Is this Levenshtein Distance algorithm correct?


I have written the algorithm below to compute the Levenshtein distance, and it seems to return the correct results based on my tests. The time complexity is O(n+m), and the space is O(1).

All the existing algorithms I've seen only for this have space complexity O(n*m), as they create a matrix. Is there something wrong with my algorithm?

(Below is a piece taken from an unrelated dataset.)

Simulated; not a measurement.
{"material": "amorphous SiO₂/largely crystalline HfO₂ with an oxide layer of 75% Sc and 25% La", "family": "dipole layers between amorphous silica and largely crystalline hafnia", "design": {"dopant": "La", "codopant": "Sc", "share": 75}, "added_cations_1e14_per_cm2": {"La": 1.81, "Sc": 5.44}, "method": "Learned potentials made this structure. NEP89 quenched the two films, and PET-MAD relaxed them, and then, with every mass set to 25 u, melted the middle of the stack at 5000 K, held it at 3200 K for 4.5 ps, cooled it to 1400 K in 9 ps and then to 100 K, and relaxed it. r²SCAN at 500 eV (PAW, Γ point, dipole correction) then relaxed it for up to 12 steps, towards 0.12 eV/Å. Atoms tagged 0 stayed where the potentials put them, and those tagged 2 moved as one body. The undoped stacks' and crystalline oxides' values were calculated beforehand in the DFT code, with the same PAW files. A threshold shift is the vacuum step of a blank, which is the same stack with a layer of HfO₂, less this stack's.", "check_against_measurements": "This method missed its check: for six elements, differences between mean shifts were 0.32 V off, where 0.25 was allowed and predicting no change gives 0.44. That supports a large change's direction, and not its size. The other quantities are unchecked. Measured with Sc alone, in other stacks: −0.05 V for a whole film of its oxide, with fixed charge taken out (Adachi et al., ECS Transactions 11(4), 157, 2007).", "limits": "There is no silicon channel, gate metal or fixed charge, and the layer was put at the interface by hand. The potentials have no explicit long-range electrostatics. PET-MAD's energies favour large dipoles more than r²SCAN's do, so it probably exaggerates differences between layers. The slab's free faces can set its gap. The melt's height is fixed by an assumed volume for each oxide, which the added thickness mostly repeats.", "note": "This is one small glass. Its step scatters from glass to glass by 0.6 to 1.2 V, depending on the layer, so only the mean of many is a prediction. A state's shares are as the DFT code divides it among the atoms, and another division would give other shares.", "zero_of_the_shifts": "The blank only adds HfO₂ to HfO₂, which should shift nothing, yet its vacuum step lies 0.26 ± 0.05 V from that of the stack with no layer, for an unknown cause. So the zero of these shifts is unsure by about that much, and those from the blank were mostly more negative than the measured ones.", "threshold_shift_of_all_cells_V": {"mean": -0.344, "standard_error": 0.061, "cells": 128, "mean_from_the_stack_with_no_layer": -0.079}, "r2SCAN": {"vacuum_step_hafnia_less_silica_eV": -1.378, "slab_gap_eV": 4.007, "highest_filled_state_shares": {"O": 0.94, "Si": 0.01, "Hf": 0.03, "La": 0.0, "Sc": 0.02}, "lowest_empty_state_shares": {"O": 0.39, "Si": 0.0, "Hf": 0.57, "La": 0.0, "Sc": 0.03}, "threshold_shift_V": 0.009, "largest_force_left_eV_per_angstrom": 0.102, "dopants": {"La": {"effective_coordination_number": 5.29, "oxygen_bond_angstrom": 2.445, "share_of_its_oxygens_on_Si": 0.45, "share_of_its_oxygens_on_Hf": 0.36}, "Sc": {"effective_coordination_number": 5.34, "oxygen_bond_angstrom": 2.099, "share_of_its_oxygens_on_Si": 0.43, "share_of_its_oxygens_on_Hf": 0.63}}, "Si_O_Si_bridges": 42, "oxygens_on_one_Si": 12, "O_O_bonds": 0}, "structure_from_the_learned_potentials": {"cell_angstrom": [10.5, 10.5, 29.0], "elements": "O O Si O O O O Si Si O O Si O O O Si O O Si Si Si O O Si O O O Si O O Si Si O O O O O Si Si O O O Si Si O O Si O O Si O O O O O O O O O Si O Si Si O O O O Si Si O O Si Hf O O O Hf Hf O O O Hf O Hf O Hf Hf O O Hf Hf O O O O Hf O O O O Hf Hf O Hf Hf O O O O O O O O O Hf Hf Hf Hf O O O O O Hf O O Hf O O O O Hf O O O Hf Hf O O O Hf O O O La O Sc O O O O Sc Sc La O O O O O O O Sc Sc Sc", "tags": "10001011101011000110110111110011001110110101000100010101111001010000100011221212111121222222212221121212211211221112122212211111111212221122122111111111111111111111", "positions_angstrom": [[0.004, 10.105, 10.979], [0.514, 7.755, 8.212], [7.578, 5.099, 6.251], [5.448, 2.96, 7.605], [9.886, 8.982, 15.529], [6.96, 9.418, 6.034], [8.349, 8.162, 10.831], [8.783, 5.107, 13.364], [3.286, 9.391, 10.096], [1.35, 4.02, 5.666], [1.937, 9.382, 15.947], [0.034, 3.964, 6.651], [7.998, 0.133, 11.168], [5.115, 4.336, 12.29], [3.249, 5.728, 5.897], [6.077, 6.374, 8.505], [7.47, 6.648, 5.677], [9.593, 6.209, 9.676], [9.412, 0.708, 10.46], [3.808, 7.034, 6.661], [4.696, 3.069, 11.282], [7.971, 3.72, 13.5], [5.039, 7.69, 5.832], [7.846, 9.187, 11.969], [1.118, 7.746, 11.618], [6.36, 8.831, 12.436], [5.82, 1.957, 10.589], [4.284, 5.559, 12.965], [6.71, 7.757, 7.938], [0.316, 5.029, 7.842], [5.335, 0.836, 9.431], [1.069, 9.349, 11.897], [4.504, 6.445, 8.035], [2.979, 3.756, 7.738], [9.491, 2.127, 11.168], [2.517, 9.977, 11.423], [8.373, 5.85, 12.001], [4.164, 3.02, 8.562], [8.278, 6.575, 10.558], [1.024, 9.694, 13.487], [4.05, 3.232, 5.414], [1.774, 5.905, 9.826], [5.555, 2.891, 5.999], [0.895, 8.758, 14.91], [9.461, 0.794, 8.845], [3.743, 1.508, 8.97], [9.966, 0.881, 7.315], [4.799, 9.93, 10.014], [0.534, 10.145, 7.003], [2.902, 4.169, 6.147], [2.411, 9.718, 8.742], [6.73, 6.26, 10.007], [6.595, 4.036, 5.487], [3.635, 2.182, 12.034], [0.008, 2.388, 7.039], [8.724, 9.146, 13.324], [4.723, 7.085, 12.789], [2.772, 5.709, 12.208], [3.409, 7.789, 10.393], [0.559, 6.25, 8.853], [9.084, 4.483, 6.085], [5.476, 8.254, 13.659], [1.488, 8.949, 7.656], [4.329, 3.895, 9.915], [8.576, 0.774, 6.505], [6.12, 1.372, 5.824], [6.996, 5.216, 7.786], [7.029, 0.372, 6.76], [2.316, 6.794, 11.051], [2.605, 8.134, 6.771], [6.599, 0.377, 8.384], [6.583, 7.89, 6.313], [7.208, 1.901, 17.91], [2.983, 5.688, 19.873], [6.645, 5.554, 23.578], [1.726, 0.306, 21.772], [4.399, 3.991, 19.385], [2.837, 9.053, 22.054], [4.213, 1.866, 15.39], [9.503, 3.804, 21.573], [5.796, 9.078, 19.686], [1.857, 5.74, 18.125], [8.188, 2.015, 19.907], [9.293, 3.823, 19.451], [4.203, 2.056, 23.542], [4.782, 6.467, 16.303], [0.251, 0.302, 23.159], [4.256, 0.307, 21.578], [9.452, 2.056, 23.533], [2.84, 2.056, 22.063], [8.087, 5.553, 22.05], [9.45, 5.558, 23.529], [6.647, 9.049, 23.578], [2.052, 3.366, 14.309], [1.394, 2.054, 23.586], [5.502, 0.3, 23.163], [4.254, 3.803, 21.579], [8.61, 9.0, 19.829], [7.252, 9.37, 15.99], [6.972, 3.801, 21.771], [4.627, 7.338, 19.466], [5.5, 7.301, 23.156], [3.917, 5.387, 14.556], [5.501, 3.802, 23.164], [8.089, 2.053, 22.056], [8.35, 5.571, 19.963], [3.171, 1.952, 19.988], [1.723, 3.804, 21.773], [5.516, 5.57, 19.658], [3.229, 9.031, 19.82], [9.501, 7.302, 21.567], [6.973, 0.302, 21.769], [0.853, 7.554, 18.551], [0.071, 5.206, 18.813], [1.831, 1.766, 18.374], [0.248, 3.804, 23.162], [7.134, 9.08, 18.105], [2.837, 5.555, 22.056], [1.393, 5.556, 23.58], [9.505, 0.307, 21.571], [8.558, 5.896, 14.763], [4.251, 7.301, 21.572], [6.646, 2.05, 23.582], [4.54, 0.323, 19.405], [1.175, 7.267, 14.46], [0.79, 10.416, 18.647], [9.645, 0.433, 19.537], [7.0, 0.687, 13.732], [4.727, 4.708, 17.098], [3.348, 7.204, 17.618], [3.242, 0.352, 17.919], [0.248, 7.303, 23.154], [0.187, 2.277, 19.448], [1.72, 7.304, 21.762], [4.203, 9.052, 23.528], [8.087, 9.052, 22.048], [8.555, 0.037, 14.863], [8.521, 7.518, 17.641], [6.971, 7.303, 21.761], [1.395, 9.05, 23.578], [9.534, 7.12, 19.317], [9.452, 9.054, 23.524], [4.202, 5.556, 23.534], [1.661, 5.159, 16.217], [2.646, 1.22, 13.789], [4.672, 9.472, 14.359], [8.145, 2.001, 12.642], [5.859, 0.215, 17.712], [9.65, 1.521, 14.115], [5.85, 7.485, 17.669], [1.317, 2.226, 16.528], [8.267, 7.598, 15.596], [1.608, 5.39, 14.136], [9.97, 3.284, 15.543], [7.444, 1.619, 15.976], [6.113, 7.298, 14.876], [5.543, 2.358, 19.027], [8.463, 0.279, 17.973], [8.517, 3.459, 17.654], [2.686, 3.714, 18.189], [10.358, 4.706, 13.504], [2.131, 9.081, 17.923], [5.678, 0.502, 15.391], [3.123, 3.532, 16.02]]}, "structure_after_r2SCAN": {"cell_angstrom": [10.5, 10.5, 29.0], "elements": "O O Si O O O O Si Si O O Si O O O Si O O Si Si Si O O Si O O O Si O O Si Si O O O O O Si Si O O O Si Si O O Si O O Si O O O O O O O O O Si O Si Si O O O O Si Si O O Si Hf O O O Hf Hf O O O Hf O Hf O Hf Hf O O Hf Hf O O O O Hf O O O O Hf Hf O Hf Hf O O O O O O O O O Hf Hf Hf Hf O O O O O Hf O O Hf O O O O Hf O O O Hf Hf O O O Hf O O O La O Sc O O O O Sc Sc La O O O O O O O Sc Sc Sc", "tags": "10001011101011000110110111110011001110110101000100010101111001010000100011221212111121222222212221121212211211221112122212211111111212221122122111111111111111111111", "positions_angstrom": [[0.117, 9.999, 10.834], [0.514, 7.755, 8.212], [7.578, 5.099, 6.251], [5.448, 2.96, 7.605], [10.046, 9.078, 15.485], [6.96, 9.418, 6.034], [8.419, 8.205, 10.795], [8.902, 5.137, 13.28], [3.343, 9.369, 10.047], [1.35, 4.02, 5.666], [2.109, 9.538, 15.734], [0.034, 3.964, 6.651], [8.172, 0.156, 11.213], [5.232, 4.299, 12.248], [3.249, 5.728, 5.897], [6.077, 6.374, 8.505], [7.47, 6.648, 5.677], [9.613, 6.197, 9.7], [9.56, 0.678, 10.442], [3.808, 7.034, 6.661], [4.759, 3.035, 11.26], [8.135, 3.729, 13.412], [5.039, 7.69, 5.832], [7.93, 9.202, 11.972], [1.228, 7.686, 11.584], [6.395, 8.896, 12.285], [5.868, 1.938, 10.546], [4.409, 5.552, 12.854], [6.71, 7.757, 7.938], [0.316, 5.029, 7.842], [5.344, 0.838, 9.41], [1.16, 9.295, 11.81], [4.504, 6.445, 8.035], [2.979, 3.756, 7.738], [9.751, 2.074, 11.172], [2.614, 9.928, 11.399], [8.34, 5.959, 12.026], [4.164, 3.02, 8.562], [8.289, 6.618, 10.548], [1.027, 9.696, 13.368], [4.05, 3.232, 5.414], [1.816, 5.882, 9.758], [5.555, 2.891, 5.999], [1.014, 8.826, 14.816], [9.461, 0.794, 8.845], [3.743, 1.508, 8.97], [9.966, 0.881, 7.315], [4.842, 9.914, 9.961], [0.534, 10.145, 7.003], [2.902, 4.169, 6.147], [2.411, 9.718, 8.742], [6.744, 6.285, 10.003], [6.595, 4.036, 5.487], [3.702, 2.143, 12.001], [0.008, 2.388, 7.039], [8.725, 9.017, 13.384], [4.826, 7.082, 12.663], [2.906, 5.678, 12.092], [3.485, 7.762, 10.29], [0.559, 6.25, 8.853], [9.084, 4.483, 6.085], [5.599, 8.245, 13.52], [1.488, 8.949, 7.656], [4.368, 3.887, 9.912], [8.576, 0.774, 6.505], [6.12, 1.372, 5.824], [6.996, 5.216, 7.786], [7.029, 0.372, 6.76], [2.414, 6.76, 10.955], [2.605, 8.134, 6.771], [6.599, 0.377, 8.384], [6.583, 7.89, 6.313], [7.405, 1.939, 17.733], [3.204, 5.71, 19.63], [6.888, 5.576, 23.338], [1.969, 0.328, 21.532], [4.613, 4.021, 19.14], [3.08, 9.075, 21.814], [4.334, 1.89, 15.204], [9.746, 3.827, 21.334], [6.014, 9.076, 19.496], [2.053, 5.77, 17.891], [8.418, 2.023, 19.675], [9.518, 3.852, 19.223], [4.446, 2.078, 23.303], [5.048, 6.471, 16.124], [0.494, 0.325, 22.92], [4.499, 0.329, 21.338], [9.695, 2.078, 23.294], [3.083, 2.078, 21.823], [8.33, 5.576, 21.811], [9.693, 5.581, 23.29], [6.89, 9.071, 23.339], [2.164, 3.451, 14.121], [1.637, 2.076, 23.347], [5.745, 0.322, 22.924], [4.497, 3.825, 21.339], [8.838, 9.038, 19.589], [7.353, 9.361, 15.85], [7.216, 3.824, 21.532], [4.845, 7.348, 19.25], [5.743, 7.323, 22.917], [4.035, 5.413, 14.446], [5.744, 3.824, 22.924], [8.332, 2.075, 21.816], [8.567, 5.594, 19.725], [3.389, 1.972, 19.749], [1.966, 3.826, 21.533], [5.734, 5.592, 19.454], [3.442, 9.044, 19.587], [9.744, 7.325, 21.327], [7.216, 0.324, 21.529], [1.066, 7.578, 18.289], [0.3, 5.239, 18.638], [2.066, 1.775, 18.124], [0.491, 3.826, 22.922], [7.356, 9.083, 17.916], [3.08, 5.578, 21.817], [1.636, 5.578, 23.341], [9.748, 0.33, 21.332], [8.778, 5.827, 14.748], [4.494, 7.323, 21.333], [6.889, 2.072, 23.343], [4.754, 0.333, 19.193], [1.298, 7.319, 14.437], [1.041, 10.431, 18.454], [9.873, 0.452, 19.277], [7.176, 0.651, 13.632], [4.957, 4.716, 16.917], [3.552, 7.212, 17.345], [3.487, 0.36, 17.684], [0.491, 7.325, 22.914], [0.404, 2.302, 19.156], [1.963, 7.326, 21.522], [4.446, 9.074, 23.289], [8.33, 9.075, 21.809], [8.68, 0.113, 14.884], [8.727, 7.538, 17.407], [7.214, 7.325, 21.522], [1.638, 9.073, 23.339], [9.746, 7.138, 19.059], [9.695, 9.076, 23.284], [4.444, 5.578, 23.294], [1.695, 5.118, 16.038], [2.61, 1.232, 13.756], [4.8, 9.4, 14.31], [8.342, 1.995, 12.594], [6.092, 0.245, 17.579], [9.825, 1.526, 14.063], [6.074, 7.486, 17.489], [1.555, 2.184, 16.267], [8.454, 7.658, 15.305], [1.718, 5.46, 13.968], [10.206, 3.404, 15.397], [7.507, 1.657, 15.805], [6.339, 7.262, 14.651], [5.767, 2.395, 18.855], [8.721, 0.318, 17.669], [8.731, 3.479, 17.437], [2.896, 3.732, 17.939], [10.495, 4.809, 13.258], [2.359, 9.099, 17.697], [5.779, 0.504, 15.24], [3.321, 3.581, 15.789]]}, "run_times": ["melt and quench of 2 cells with the learned potential PET-MAD, 64 runs (164 atoms): 1,986 to 5,424 s each on 4 vCPUs (AMD EPYC, Intel Xeon).", "r²SCAN relaxation, 128 runs (164 atoms): 110 to 802 s each on 16 vCPUs (AMD EPYC, Intel Xeon).", "HSE06 single point, 4 runs (164 atoms): 373 to 626 s each on 16 vCPUs (AMD EPYC, Intel Xeon)."]}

public static int ComputeLevenshteinDistance(string word1, string word2)
{
    var index1 = 0;
    var index2 = 0;
    var numDeletions = 0;
    var numInsertions = 0;
    var numSubs = 0;
    while (index1 < word1.Length || index2 < word2.Length)
    {
        if (index1 == word1.Length)
        {
            // Insert word2[index2]
            numInsertions++;
            index2++;
        }
        else if (index2 == word2.Length)
        {
            // Delete word1[index1]
            numDeletions++;
            index1++;
        }
        else if (word1[index1] == word2[index2])
        {
            // No change as word1[index1] == word2[index2]
            index1++;
            index2++;
        }
        else if (index1 < word1.Length - 1 && word1[index1 + 1] == word2[index2])
        {
            // Delete word1[index1]
            numDeletions++;
            index1++;
        }
        else if (index2 < word2.Length - 1 && word1[index1] == word2[index2 + 1])
        {
            // Insert word2[index2]
            numInsertions++;
            index2++;
        }
        else
        {
            // Substitute word1[index1] for word2[index2]
            numSubs++;
            index1++;
            index2++;
        }
    }

    return numDeletions + numInsertions + numSubs;
}

Solution

  • Was a comment, but I feel it is probably suitable as an answer:

    Short answer is "no", if you want the true shortest distance for any given inputs.

    The reason your code appears more efficient (and the reason that other implementations create a matrix instead of doing what you're doing) is that your stepwise implementation ignores a lot of potential solutions.

    Examples @BenVoigt gave illustrate this, another perhaps clearer illustration is ("aaaardvark", "aardvark") returns 8, should be 2: it's getting tripped up because it's matching the first a and thinking it can move on, when in fact a more optimal solution would be to consider the first two characters insertions.